▶ _Work to complete_
Use the article on the Steelers' quarterbacks to answer these questions.
(a) What injury did Byron Leftwich suffer in the preseason finale against Carolina?
(b) Which team do the Steelers host in a game that counts in the standings?
(c) Who got the bulk of the snaps against the deepest part of Carolina's depth chart?

▶ _Given text_

By Herald Standard Staff 3 min read

PITTSBURGH – Just when you thought it was safe to rip the last of four meaningless exhibition games, down goes the would-be fill-in starting quarterback. Byron Leftwich suffered a knee injury while completing his second pass of Thursday’s preseason finale against Carolina.

Two points to make about that injury: Good thing it wasn’t Ben Roethlisberger (with all due respect to the Leftwich family) and doesn’t that anoint Dennis Dixon as Pittsburgh’s starting quarterback until Roethlisberger’s suspension is over?

Hold on right there. Let’s not get ahead of ourselves.

First of all, nobody knows the severity of Leftwich’s injury. Well, those who may know aren’t saying.

Secondly, Steelers coach Mike Tomlin may have come into Thursday’s game with his mind made up. He may have known for a while whether Leftwich or Dixon or Charlie Batch would get the call a week from Sunday when the Steelers host Atlanta in a game that counts in the standings.

Maybe Leftwich wasn’t the guy.

Maybe that’s why Dixon came in, engineered a touchdown drive and got out so quickly.

Maybe that’s why Batch, seemingly given up on until late in the penultimate meaningless game last Sunday, got the bulk of the snaps against the deepest part of Carolina’s depth chart.

▶ _Data excerpts_
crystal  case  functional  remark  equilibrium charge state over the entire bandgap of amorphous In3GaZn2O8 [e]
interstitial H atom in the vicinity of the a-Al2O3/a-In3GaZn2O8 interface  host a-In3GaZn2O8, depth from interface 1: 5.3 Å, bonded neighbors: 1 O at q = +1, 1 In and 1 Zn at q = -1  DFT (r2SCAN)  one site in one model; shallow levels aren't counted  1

...

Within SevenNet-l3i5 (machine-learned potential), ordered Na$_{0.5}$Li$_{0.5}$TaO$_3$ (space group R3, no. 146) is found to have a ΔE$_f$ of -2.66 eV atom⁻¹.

▶ _Solution for this problem_
(a) He suffered a knee injury.
(b) The Steelers host Atlanta.
(c) Charlie Batch got the bulk of those snaps.